With me in the picture is The Fabulous Singlettes founder Naomi Eyers and my companion on the night, Benita Collings
The Fabulous Singlettes Glen St Theatre until Sunday, March 8
Reviewed by Ron Hylton Lee, CSP
Prior to The British Invasion in the mid-1960s, there was a music genre called The Girl Groups.
The Shirelles ("Will You Love Me Tomorrow?"), The Marvelettes ("Mr Postman"), The Supremes, Martha & The Vandellas ("Dancing In The Street") , The Chordettes ("Mr Sandman"), The Exciters ("Tell Him"), The Crystals ("Da Doo Ron Ron", "He's A Rebel"), The Dixie Cups ("Chapel of Love"), The Chantels ("Maybe"), The Chiffons ("One Fine Day"), The Cookies, The Ronettes, The Shangri-Las, The Toys ("A Lover's Concerto"), The Poni-Tails ("Born Too Late"), The Blossoms ("Needle In A Haystack"), The Bobettes ("Mr Lee"), and The Angels (“My Boyfriend’s Back”, not “Am I ever Gonna See Your Face Again?”. Don’t say it.) all had huge chart hits and defined a generation, not only because of the music style, but also the broader American public began to accept the music of young, African-American woman at a time of social segregation. In addition, this was the era in which Phil Spector created his “Wall of Sound”.
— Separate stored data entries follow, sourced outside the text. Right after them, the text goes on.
According to ML-r2SCAN, monoclinic IrPd3Pt2Rh in Cm, no. 8 has an interband contribution to ε_2 at 1 eV of 77.

According to ML-r2SCAN, tetragonal V3Rh2Sn in P4/mmm, no. 123 has an interband contribution to ε_2 at 1 eV of 40.

According to ML-r2SCAN, monoclinic Ca3Au4In2 in C2/m, no. 12 has an interband contribution to ε_2 at 1 eV of 29.

At the ML-r2SCAN+rVV10 level, tetragonal SrCu2Bi2 in I4/mmm, no. 139 shows an interband contribution to ε_2 at 1 eV of 16.

At the ML-r2SCAN level, orthorhombic Ca3Rh4Al7 in P2221, no. 17 shows an interband contribution to ε_2 at 1 eV of 40.

According to ML-r2SCAN, cubic Sr4NbB3H6 in Im-3m, no. 229 has an interband contribution to ε_2 at 1 eV of 12.

According to ML-r2SCAN, orthorhombic SrMgPt10 in Pmmm, no. 47 has an interband contribution to ε_2 at 1 eV of 48.

According to ML-r2SCAN, Mg2Tc2O7 in Pnma has an interband contribution to ε_2 at 1 eV of 7.

At the ML-r2SCAN level, tetragonal Ta4Mn in I4/mmm, no. 139 shows an interband contribution to ε_2 at 1 eV of 27.

At the ML-r2SCAN level, Pt5Sc in C2/m shows an interband contribution to ε_2 at 1 eV of 48.

At the ML-r2SCAN level, triclinic CaLu4Pt5 in P-1, no. 2 shows an interband contribution to ε_2 at 1 eV of 26.

According to ML-r2SCAN, Ta2N in C2/m has an interband contribution to ε_2 at 1 eV of 28.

Values estimated by a neural network for real and hypothetical materials (not calculations):

Calculations on KInS₂ (R-3m) with ML-r2SCAN+rVV10 yield a speed of longitudinal sound waves of 4.79 km/s.

Calculations on Y₄Nd₃Si₄ (Immm) with ML-r²SCAN yield a speed of longitudinal sound waves of 4.84 km/s.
Ba7PtBi6O18 [R-3, No. 148] by ML-r2SCAN + spin-orbit coupling → r2SCAN band gap with spin-orbit coupling 1.89 eV
ordered K0.5Na0.5Se [P-62m, No. 189] by ML-r2SCAN + spin-orbit coupling → r2SCAN band gap with spin-orbit coupling 0.78 eV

Estimates, from a fitted model

For each compound: ML-estimated melting point [kelvin]; ML-estimated volume modulus [GPa]; ML-estimated hardness [GPa]
PrTmO₃ 2439, 154, 7.5
K2InF5 1136, 29.9, 0.9
K₂Sb₃ 802, 17.1, 1.2
B₃W₂ 2836, 357, 29
Na₈Al₂O₇ 1378, 61, 3.6
SeF₄ 250, 10.8, 1.1
Fe₇SbSe₉ 1106, 34.8, 2.1
Ca₅SnN₄ 1600, 75, 5.2
Rb₁.₈Cs₀.₂TeBr₆ 964, 14.7, 0.73
Al₂SnC₂₀F₂₈ 421, 10.5, 1.9
Ho₂SnS₅ 1642, 84, 3.8
Ca₃P₄ 1490, 57, 4.6
CuI₂ (space group #156) 646, 18.6, 0.78
CaAl2O2 1713, 96, 6.8
GeSb 716, 40.8, 1.0
Mg₅In₃ (space group #193) 723, 41.4, 1.5
Pr₂Tl₂Fe₃Te₇ 1220, 31.3, 1.5
RbPrO₂ 1996, 75, 3.9
K2Si2Se7 785, 16.1, 1.0
Tm₂₆Rh₈In₉ (space group #127) 1386, 73, 3.7
Ru₀.₈₂Sb₀.₁₈ 1880, 236, 5.6
CsCaI₃ 925, 13.1, 0.52
Li₂ZnSi₃S₈ 1065, 34.8, 3.5
YbMg 958, 28.7, 0.71
TiCl5 294, 7.7, 0.9
EuZnSe₄Ge 1212, 38.3, 2.2
Cs₃W₂I₉ 906, 12.3, 0.8
Mg₀.₆₅Cu₀.₃₅O 1967, 144, 9
NbAu 1909, 186, 2.8
Mg₄AsIrS₃ 1624, 73, 4.0
Sr₂Al₂O₅ (space group #14) 1998, 106, 7.4
Mg₃Ni₄Ge₂P₂O₁₆ 1765, 140, 9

## hexagonal BaMnMo₂F₁₄ (space group #176)
ML-r2SCAN+U+rVV10 results
rigidity modulus: 16.3 GPa

## orthorhombic Bi₃In₁₁ (space group #71), pair of In_Bi and Bi_In antisite defects, charge: 0
ML-DFT-r2SCAN results
formation energy of a pair of neighbouring anti-site defects: 0.12 eV

## monoclinic Sr₆As₂PSe (space group #14)
ML-DFT-HSE06 results
estimated band gap: 0.00 eV

## trigonal Zn₂CuF₆ (space group #162)
ML-DFT-r2SCAN results
hole effective mass mh*: 6.7 m₀

## amorphous SiO2/HfO2 with an oxide layer of 50% Sm and 50% Sr
ML-DFT-r2SCAN results
remark: a learned potential made the glass; this method failed a lab check; the HfO2 is largely crystalline
ΔVt: -0.892 V

## a-Si₀.₅₄Ca₀.₂Zr₀.₁₆B₀.₁O₁.₅₇N₀.₁₂
ML-r2SCAN with HSE06's shift results
remark: a learned potential made the glass; this method failed a lab check
estimated optical band gap (Tauc): 5.29 eV

## trigonal RhGe₄ (space group #152)
ML-r2SCAN, quasi-harmonic to first order results
r²SCAN orientation-averaged coefficient of linear thermal expansion at 300 K: 11.3 ×10⁻⁶ K⁻¹

## trigonal Cr₃Mo₁₁PdRh₆ (space group #156)
ML-DFT-r2SCAN results
E_form: -0.02 eV atom⁻¹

So when I heard that The Fabulous Singlettes were coming to town, it was high on my list. Also, an old mate, Alison Jiear, was a 1980s member of that group that put on some fantastic shows.
This version opened with Betty Everett’s The Shoop Shoop Song, later also made popular by Cher, only this version featured bee-hive hairdos.
The hits kept coming with The Supremes, Dusty Springfield, The Ronettes’ “Be My Baby”, The Shangri-Las’ “Leader of The Pack”, Mary Welles’ “My Guy”, and the first act was rounded out with a rousing version of “River Deep, Mountain High”.
When the girls entered for the second act, I thought we were watching the stage version of Hairspray. The energy changed again when they started the disco set, which was mainly played for laughs with too many puns for my liking. Then they moved on to Madonna and some other 1980s music. The band, which consisted of one musician with a keyboard and a computer, did well in providing a full backing sound.
All three performers have exceptional and different pop voices, and group founder Naomi Eyers decided to continue with three different-figured performers, which has been consistent since The Fabulous Singlettes started. There’s the full-figured Melissa Langdon, the absolutely gorgeous Diane Dixon and Eyers, who is somewhere in between, binds the group. All are outstanding soloists and sing harmonies just as well.
This fun production, which is big on audience interaction, is only on until Sunday, March 8.